Nations with advanced digital transformation (US, UK, Germany, etc.) have a higher need for humanized interaction. According to the recent McKinsey report (source) on Using digital transformation to thrive in Japan’s new normal, “Japan has unique disadvantages that put it behind digital leaders such as the US and China”—government controls and regulations are delaying change. The report goes on to confirm that “Japan’s rate of increase in digital was lower than [their peer countries], which indicates that this result was not due to low consumer-side demand. Instead, it highlights the insufficient scaling and development of digital services by most Japanese companies.”
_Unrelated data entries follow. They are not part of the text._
Relaxed structures: amorphous SiO2/HfO2 with an oxide layer of 75% Sm and 25% Dy

Each slab has the added oxide between SiO2 below and HfO2 above. Learned potentials melted, quenched and relaxed it. DFT then relaxed only its middle, for up to 12 steps.

A slab (Dy2Hf24O108Si24Sm6), relaxed in r2SCAN:
164
Lattice="10.5 0 0 0 10.5 0 0 0 29" pbc="T T F"
O 2.17 0.05 5.123
O 4.675 0.869 5.148
O 9.89 1.242 5.082
O 7.197 1.579 5.325
O 4.207 8.718 5.484
O 5.341 3.475 5.603
Si 0.76 0.581 5.775
Si 3.661 10.243 5.753
Si 5.706 1.906 5.868
O 4.379 6.017 5.862
O 2.787 3.875 5.964
Si 8.631 1.666 6.075
Si 4.265 4.461 6.317
Si 4.683 7.5 6.475
O 0.191 9.733 6.482
O 0.354 4.46 6.633
O 1.183 1.843 6.701
O 8.65 3.185 6.664
O 6.298 7.531 6.736
Si 1.56 3.396 6.912
O 8.454 5.859 7.039
O 8.646 0.603 7.318
Si 9.352 4.511 7.268
O 3.704 10.429 7.378
O 5.608 1.663 7.485
Si 7.62 7.162 7.623
O 8.622 8.437 7.62
Si 9.533 9.768 7.625
O 3.813 7.754 7.831
O 4.452 4.374 7.941
Si 4.726 0.668 8.408
O 2.054 3.38 8.457
O 9.582 4.357 8.864
Si 3.275 4.274 9.072
O 7.106 7.078 9.147
O 10.164 9.769 9.121
Si 3.178 7.34 9.254
O 1.668 7.953 9.272
O 5.955 0.137 9.393
O 3.711 1.422 9.416
O 2.793 5.772 9.368
O 8.053 2.087 9.551
Si 8.885 3.434 9.998
Si 0.87 9.142 9.998
O 1.973 10.259 10.176
Si 6.839 1.276 10.272
O 3.762 3.758 10.517
O 4.201 7.702 10.467
O 7.752 4.361 10.621
Si 2.902 0.914 10.754
Sm 6.544 8.295 10.883
O 5.927 2.36 11.049
O 10.025 3.096 11.081
O 7.528 0.166 11.247
O 0.33 8.616 11.442
O 1.823 1.867 11.56
Si 4.879 3.455 11.642
O 4 0.424 11.79
O 5.601 4.993 11.808
Si 7.238 5.133 11.909
O 7.909 6.588 11.957
Si 0.311 2.132 12.132
O 9.991 0.699 12.2
Si 8.438 0.397 12.637
Sm 3.807 6.612 12.607
O 1.097 6.382 12.696
Si 1.036 7.991 12.765
O 5.656 7.886 12.982
O 4.238 3.204 13.063
O 2.525 8.519 13.091
O 7.745 4.416 13.281
O 8.074 9.493 13.332
O 7.958 1.713 13.391
Dy 9.547 5.852 13.516
O 0.384 2.877 13.559
Sm 3.333 0.08 13.832
O 0.081 8.305 14.082
Hf 6.745 8.564 14.575
O 3.993 6.028 14.744
O 8.239 7.087 14.74
O 1.106 0.179 14.763
Hf 7.835 3.044 14.875
O 4.752 9.37 15.127
O 6.114 2.306 15.349
Sm 4.294 3.772 15.262
Si 0.49 9.31 15.312
O 9.307 4.661 15.413
O 3.329 1.548 15.558
Dy 0.856 2.299 15.595
O 7.185 10.236 15.758
O 9.051 1.688 15.998
O 6.817 4.589 16.315
Sm 3.745 7.539 16.284
O 1.545 8.51 16.278
O 9.741 9.618 16.337
O 2.275 3.78 16.399
Hf 8.204 6.061 16.432
Si 8.516 0.22 16.514
O 6.57 7.57 16.497
Sm 5.12 0.757 16.703
O 4.689 3.137 17.574
O 9.76 6.755 17.705
O 4.818 9.149 17.879
O 0.606 2.403 18.024
O 4.855 6.093 17.968
O 8.07 0.225 18.067
Hf 2.645 2.896 18.157
Hf 6.19 4.192 18.302
O 2.394 6.838 18.287
Hf 0.942 8.076 18.267
O 7.422 5.934 18.543
Hf 6.126 7.661 18.474
O 3.465 1.067 18.566
O 7.798 3.071 18.666
O 2.034 9.385 19.178
Hf 9.598 2.712 19.317
O 2.552 4.292 19.494
Hf 3.882 9.907 19.531
Hf 3.64 5.887 19.641
Hf 9.097 6.37 19.619
O 7.707 8.312 19.59
O 5.843 0.452 19.967
O 10.015 4.587 19.995
O 10.43 7.797 20.044
Hf 7.801 10.281 19.98
O 9.608 0.897 20.114
O 5.254 4.639 20.064
O 4.81 7.864 20.081
O 3.798 2.695 21.722
O 9.049 2.689 21.718
O 3.791 6.204 21.726
O 9.043 6.199 21.718
O 3.789 9.702 21.723
O 9.039 9.699 21.716
O 1.076 2.696 21.91
O 6.325 2.697 21.91
O 1.069 6.198 21.917
O 6.317 6.199 21.919
O 1.067 9.7 21.917
O 6.317 9.698 21.918
Hf 5.204 0.949 22.205
Hf 10.454 0.948 22.202
Hf 5.209 4.446 22.206
Hf 10.46 4.444 22.201
Hf 10.454 7.949 22.203
Hf 5.202 7.95 22.211
Hf 2.542 2.696 23.304
Hf 7.793 2.693 23.301
Hf 2.54 6.199 23.308
Hf 7.792 6.196 23.303
Hf 2.538 9.7 23.307
Hf 7.79 9.697 23.303
O 3.833 0.949 23.679
O 6.642 0.95 23.731
O 9.083 0.943 23.676
O 1.39 0.952 23.732
O 1.396 4.446 23.73
O 3.836 4.447 23.675
O 6.648 4.445 23.731
O 9.087 4.443 23.669
O 1.39 7.949 23.73
O 6.643 7.948 23.733
O 9.083 7.949 23.673
O 3.831 7.954 23.683

A slab (Dy2Hf24O108Si24Sm6), relaxed in r2SCAN:
164
Lattice="10.5 0 0 0 10.5 0 0 0 29" pbc="T T F"
O 2.688 8.373 5.026
O 8.114 7.74 5.123
O 5.634 8.903 5.066
O 0.233 7.231 5.348
O 8.917 5.226 5.358
O 9.83 2.774 5.571
O 2.514 5.866 5.696
Si 4.132 8.754 5.728
O 1.936 1.716 5.846
O 7.098 3.295 5.775
Si 9.237 6.753 5.786
Si 1.753 7.309 5.874
Si 7.04 8.724 5.87
O 4.581 2.198 6.036
O 4.945 4.82 6.017
Si 8.638 3.799 6.072
O 7.721 10.191 6.089
O 3.812 10.216 6.336
O 10.269 0.332 6.442
Si 0.407 1.832 6.398
Si 5.612 3.394 6.44
Si 3.354 1.25 6.547
Si 3.883 5.871 6.591
O 4.424 7.41 6.616
Si 8.854 0.055 7.202
O 9.16 6.843 7.409
O 6.888 8.104 7.392
O 1.863 7.658 7.493
O 8.757 3.938 7.698
O 0.353 2.418 7.936
O 5.71 3.415 8.044
O 3.043 1.366 8.116
O 8.46 1.379 8.052
O 3.432 5.638 8.146
O 9.001 9.326 8.246
Si 8.254 7.881 8.264
Si 9.342 2.672 8.53
Si 2.546 6.866 8.771
O 1.265 6.191 9.545
Si 3.62 1.042 9.606
Si 5.387 3.379 9.633
O 4.206 10.013 9.642
O 8.184 7.432 9.784
O 4.977 1.853 9.936
O 3.418 7.63 9.884
O 9.387 2.692 10.122
O 4.056 4.221 10.166
O 6.654 3.838 10.46
O 2.471 1.288 10.688
Si 4.093 8.842 10.709
Si 0.848 5.874 11.081
Si 8.766 7.641 11.287
O 5.54 8.418 11.396
O 0.019 4.568 11.519
O 10.274 7.065 11.469
Sm 0.69 2.301 11.557
Si 3.781 4.918 11.586
Sm 8.282 3.866 11.811
O 2.333 5.649 11.783
O 4.952 5.985 11.814
O 8.637 9.078 11.941
O 7.601 6.626 11.994
O 3.169 9.286 11.971
Si 6.014 7.091 12.178
O 1.012 0.275 12.737
O 3.977 3.796 12.737
Si 2.562 10.44 12.914
O 9.399 2.151 13.081
O 3.542 1.206 13.271
O 6.771 4.393 13.565
Sm 9.446 10.249 13.575
Si 3.244 2.78 13.746
O 1.66 3.048 13.663
O 6.039 7.094 13.851
O 0.559 8.205 14.049
Si 6.886 5.76 14.41
O 2.707 9.771 14.467
O 3.031 7.177 14.848
Si 1.94 8.366 14.836
O 4.055 2.788 15.143
O 8.303 6.099 15.065
O 6.282 1.184 15.209
Sm 10.393 3.377 15.186
Hf 6.281 3.113 15.293
O 8.681 9.164 15.434
O 8.158 3.343 15.674
O 5.858 5.424 15.678
Dy 4.327 0.526 15.759
Dy 9.881 7.391 15.755
O 5.162 8.987 15.799
Hf 4.68 7.145 15.962
O 0.747 5.377 16.296
O 1.421 8.539 16.39
O 1.022 2.054 16.51
Sm 7.126 9.201 17.07
O 5.939 3.359 17.377
Sm 7.361 5.363 17.634
O 5.94 7.201 17.63
O 5.607 0.491 17.726
O 3.417 7.091 17.711
O 8.758 7.312 17.723
Hf 1.967 5.406 17.846
O 2.935 0.177 17.933
O 8.356 0.413 17.937
O 3.246 3.729 17.881
O 8.496 3.455 18.129
Hf 1.891 2.134 18.232
Hf 7.057 1.95 18.301
Hf 2.017 8.755 18.299
O 0.913 4.026 18.8
O 1.009 6.909 18.815
O 0.288 9.277 19.019
O 0.326 1.678 19.401
O 5.824 5.334 19.43
Hf 4.78 7.147 19.437
Hf 4.53 0.182 19.459
Hf 4.527 3.761 19.492
Hf 9.656 7.353 19.494
O 5.619 8.991 19.531
Hf 9.471 0.175 19.553
Hf 9.703 3.526 19.611
O 5.692 2.013 19.773
O 3.285 5.462 19.935
O 8.84 5.482 19.873
O 3.172 1.971 19.966
O 3.164 8.876 19.953
O 8.467 8.921 20.049
O 8.345 1.908 20.075
O 4.384 3.698 21.649
O 4.39 7.19 21.649
O 9.639 7.193 21.649
O 4.389 0.188 21.652
O 9.638 0.19 21.651
O 9.635 3.69 21.652
O 1.862 0.192 21.847
O 7.112 0.19 21.843
O 1.859 3.691 21.847
O 7.109 3.691 21.846
O 1.865 7.193 21.841
O 7.114 7.193 21.849
Hf 2.975 1.942 22.136
Hf 8.226 1.942 22.135
Hf 2.978 5.442 22.133
Hf 8.226 5.442 22.135
Hf 2.981 8.943 22.135
Hf 8.231 8.942 22.136
Hf 0.393 0.189 23.235
Hf 5.646 0.19 23.233
Hf 0.389 3.69 23.235
Hf 5.638 3.692 23.233
Hf 0.396 7.191 23.231
Hf 5.643 7.191 23.235
O 4.349 1.947 23.604
O 9.598 1.942 23.608
O 4.346 5.444 23.61
O 9.599 5.444 23.606
O 4.354 8.941 23.609
O 9.605 8.943 23.609
O 1.539 1.94 23.662
O 6.789 1.94 23.658
O 1.539 5.442 23.657
O 6.788 5.44 23.66
O 1.546 8.94 23.658
O 6.795 8.943 23.661

A slab (Dy2Hf24O108Si24Sm6), relaxed in r2SCAN:
164
Lattice="10.5 0 0 0 10.5 0 0 0 29" pbc="T T F"
O 8.064 9.692 5.066
O 6.904 7.275 5.307
O 8.141 2.042 5.507
O 1.685 6.778 5.577
O 9.667 7.594 5.582
O 1.143 9.414 5.571
O 4.306 6.373 5.704
Si 8.178 8.204 5.771
Lattice="-5.5534 -9.6187 0 -11.1068 0 0 0 -6.4125 -10.6052" pbc="T T T"
Na -13.852 -14.418 -10.162
Na -8.347 -14.408 -10.16
Na -11.113 -9.651 -10.156
Na -5.553 -9.615 -10.159
O -11.784 -14.271 -9.137
O -6.256 -14.305 -9.054
O -15.012 -12.736 -9.06
O -9.513 -12.694 -9.14
O -12.019 -11.516 -9.14
O -6.562 -11.473 -9.121
O -3.44 -9.565 -9.121
O -9.072 -9.487 -9.062
O -12.243 -7.887 -9.053
O -6.653 -7.816 -9.121
O -9.258 -6.662 -9.056
O -3.674 -6.631 -9.057
Bi -11.103 -6.412 -8.188
Bi -13.832 -11.26 -8.101
Bi -8.388 -11.249 -8.102
Bi -5.544 -6.351 -8.099
Sb -11.104 -12.824 -7.885
Bi -5.566 -12.749 -7.725
Bi -2.831 -8.064 -7.726
Bi -8.257 -8.039 -7.728
O -12.757 -12.558 -6.813
O -10.05 -11.525 -6.814
O -4.959 -4.769 -6.811
O -7.364 -12.577 -6.704
O -4.375 -11.4 -6.692
O -13.191 -9.708 -6.704
O -7.686 -9.748 -6.694
O -4.595 -7.707 -6.691
O -7.206 -6.574 -6.703
O -10.196 -7.688 -6.588
O -1.557 -6.559 -6.588
O -10.452 -4.988 -6.589
Na -11.079 -9.806 -5.804
Na -8.174 -4.694 -5.807
Na -2.955 -4.74 -5.805
Na -5.552 -9.62 -5.731
Bi -11.105 -6.414 -4.984
Na -13.872 -11.205 -4.875
Na -8.319 -11.238 -4.878
Na -5.569 -6.413 -4.874
O -11.761 -11.098 -3.873
O -9.446 -9.431 -3.922
O -12.002 -8.067 -3.934
O -9.226 -6.364 -3.932
O -3.438 -6.342 -3.921
O -12.087 -4.81 -3.934
O -6.718 -4.641 -3.873
O -9.322 -3.466 -3.921
O -3.724 -3.499 -3.872
O -6.245 -11.053 -3.817
O -15.071 -9.502 -3.82
O -6.45 -8.302 -3.821
Bi -8.277 -8.088 -2.832
Bi -13.97 -8.03 -2.831
Bi -5.551 -3.208 -2.826
Bi -11.071 -3.125 -2.828
Bi -11.029 -9.646 -2.502
Sb -5.551 -9.616 -2.533
Bi -2.833 -4.859 -2.502
Bi -8.342 -4.733 -2.504
O -12.879 -9.35 -1.592
O -7.676 -6.484 -1.594
O -1.653 -3.409 -1.589
O -7.237 -9.396 -1.51
O -4.518 -8.265 -1.51
O -9.939 -8.191 -1.484
O -13.226 -6.536 -1.487
O -4.624 -4.598 -1.479
O -10.148 -4.515 -1.484
O -7.218 -3.317 -1.478
O -4.812 -1.71 -1.477
O -10.455 -1.57 -1.508
Na -5.571 -6.454 -0.422
Na -11.105 -6.416 -0.444
Na -8.357 -1.568 -0.425
Na -2.726 -1.595 -0.422

Sb in place of one O atom (Bi14Na16O47Sb3, charge +1), loosely relaxed in r2SCAN:
80
Lattice="-5.5534 -9.6187 0 -11.1068 0 0 0 -6.4125 -10.6052" pbc="T T T"
Na -5.495 -9.744 -10.278
Na -13.89 -14.387 -10.215
Na -11.07 -9.598 -10.153
Na -8.255 -14.295 -9.932
O -6.606 -7.797 -9.939
O -8.93 -9.686 -9.265
O -9.463 -6.684 -9.35
O -11.833 -14.017 -9.216
O -6.199 -14.374 -9.071
O -9.51 -12.654 -9.055
O -15.007 -12.639 -9.135
O -3.487 -9.52 -9.101
O -3.542 -6.598 -9.143
O -6.527 -11.426 -8.986
O -11.984 -11.333 -9.011
O -12.168 -7.993 -8.961
Bi -8.023 -7.977 -8.476
Bi -5.479 -6.292 -8.37
Bi -13.865 -11.207 -8.094
Bi -8.378 -11.27 -7.984
Bi -11.087 -6.482 -8.035
Sb -11.143 -12.778 -7.843
Bi -5.536 -12.87 -7.735
Bi -2.817 -8.002 -7.691
O -12.811 -12.53 -6.787
O -4.996 -4.716 -6.814
O -7.349 -12.643 -6.678
O -10.086 -11.466 -6.748
O -4.385 -11.509 -6.666
O -4.613 -7.736 -6.722
O -1.639 -6.546 -6.69
O -10.295 -4.986 -6.736
O -13.362 -9.717 -6.633
O -10.213 -7.905 -6.501
O -7.801 -9.795 -6.441
Na -11.321 -9.801 -5.811
Na -2.904 -4.817 -5.81
Na -5.439 -9.699 -5.75
Na -8.344 -4.491 -5.668
Sb -8.503 -8.131 -5.562
Na -13.924 -11.181 -4.855
Na -5.411 -6.344 -4.932
Na -8.285 -11.388 -4.792
Na -11.249 -6.346 -4.83
O -9.253 -9.201 -3.994
O -11.796 -11.135 -3.904
O -12.052 -8.287 -3.874
O -3.386 -6.332 -3.908
O -6.734 -4.711 -3.874
O -12.222 -4.55 -3.862
O -3.766 -3.559 -3.941
O -6.268 -10.99 -3.771
O -15.082 -9.491 -3.804
O -9.309 -3.418 -3.817
O -6.49 -8.218 -3.656
O -9.043 -6.427 -3.647
Bi -5.543 -3.249 -2.914
Bi -13.911 -8.019 -2.842
Bi -11.133 -3.119 -2.795
Bi -11.138 -9.633 -2.522
Sb -5.524 -9.594 -2.515
Bi -2.758 -4.806 -2.503
Bi -8.22 -7.99 -2.443
Bi -8.348 -4.778 -2.445
O -4.661 -1.685 -1.693
O -12.929 -9.346 -1.506
O -4.491 -8.229 -1.522
O -13.203 -6.507 -1.481
O -4.596 -4.592 -1.519
O -7.153 -3.345 -1.512
O -10.468 -1.557 -1.504
O -7.168 -9.426 -1.361
O -9.983 -8.29 -1.365
O -10.152 -4.474 -1.429
O -1.678 -3.341 -1.447
O -7.649 -6.397 -1.227
Na -8.373 -1.601 -0.819
Na -5.462 -6.453 -0.374
Na -11.123 -6.334 -0.4
Na -2.729 -1.59 -0.319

As Japanese organizations begin their digital transformations, they should proactively implement the recommendations within this article—and be true to their service culture—to avoid making the same mistakes of their peer countries.
This engagement gap cuts across all industries with satisfaction with the brand experience trailing the customer’s expectation by nearly 20% in most cases.
And, with only 38% of U.S. consumers saying ‘the employees they interact with understand their needs’ there is a clear mandate that brands humanize their customer engagement or lose their ‘heavies’ to a warm-hearted disruptor.
What’s the answer?
Are today’s brands equipped with the right Martech stack to enable this level of authentic engagement? And, can brands and their marketing staff humanize their approach and continuously provide the added value that customers desire from positive customer experiences?
According to an Econsultancy study (source), missing Martech components is not the top challenge for brands in the U.S. looking to humanize their customer engagement—it’s the lack of culture alignment with customer-centricity and the functional silos created around a product focus.
The McKinsey report warns that Japanese companies and executives are faced with additional challenges: “Insufficient understanding of digital technologies” and the “Lack of talent”. Only 34% of Japanese executives interviewed by McKinsey indicated their company was ready to promote digital. Japanese companies and executives looking to transform digitally must seek experienced partners to guide them through the process.
In addition, it is key for senior marketing managers to embrace their role of customer-centricity and to allow themselves permission to focus on two critical components that will help humanize their customer engagement: 1) The ‘engagement loop’ and starting down the path towards 2) ‘meaningful personalization'.
Remember, the journey of a thousand miles begins with one step. Find something small to test. Take that first step. Be courageous and start your journey towards creating authentic, impactful relationships with your customers.